Peony White
On a jaunt to the Winchester Library, I wandered into a small room reserved for quiet meetings and, apparently, art exhibits. Photographs by Maggie Hsu (W.W. King) hung on the walls. The first one that struck me was of a White Peony (above), in part because peonies are among my very favorite flowers (they are so rich, highly scented, and "overdressed"), and because I drawn to the photograph's bold detail. Maggie Hsu rendered her flower as Georgia O'Keefe did hers: up close and massive. At the same time, the image has an abstract quality to it; it could almost have tricked me into believing it represented erupting ice floes in the Arctic.Maggie Hsu began taking photographs in earnest around 2001. She likes to make " a good image that's different;" depicting a flower, in black and white, from this perspective certainly is different. The effect is lavishly painterly. Her technique is digital; she feels it allows her to be more creative.




Red Barn (above) is, not surprisingly, a prize winner: the New England Camera Club Council awarded it a medal for Best New England Entrant in its 2008 Color Projected Image exhibition. The impact of this photo stopped this viewer in her tracks. Reminding me of those threads of sugar that master bakers create (though I associate this with a cool, rather than sweet, taste), the snow provides an outline for the barn, which appears precariously nestled against the trees.

I've always loved the irony of a photographer photographing another photographer. That's what we've got in Two Photographers, above. With its stark contrasts, the photo conveys a sense of absorbed, expansive isolation.

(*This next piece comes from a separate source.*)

[PET-OMat-S (machine-learned potential)] GaS (space group P63/mmc), started as wurtzite: formation energy = -0.34 eV per atom [lab value: GaS (hexagonal, P63/mmc): formation enthalpy = -209.2 kJ/mol (298 K)]
[PBEsol] AsTe (space group Fm-3m), ε_[001] = +0.5%, uniaxial: volume = 25.1 Å³ per atom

This photograph of Burano, Italy (near Venice), is a nocturnal version of a watercolor that hangs in my living room. It's interesting that there's a place in Italy that resembles what might be some secret corner of a Caribbean Island, because I didn't expect colorful houses in Italy. The reflections on the canal water are beautifully eerie. And the shapes of the boats and their reflections carry the eye to the back of the photo. This is a lovely work by Hsu; trust me: the reproduction here doesn't do it justice.
Maggie Hsu has many photos, and they are worth seeing in the flesh. Her work will be exhibited at Holyoke Center at Harvard University in Cambridge from July 24 - August 26, 2009, and during October at Lincoln Library in Lincoln, Massachusetts. Go take a look.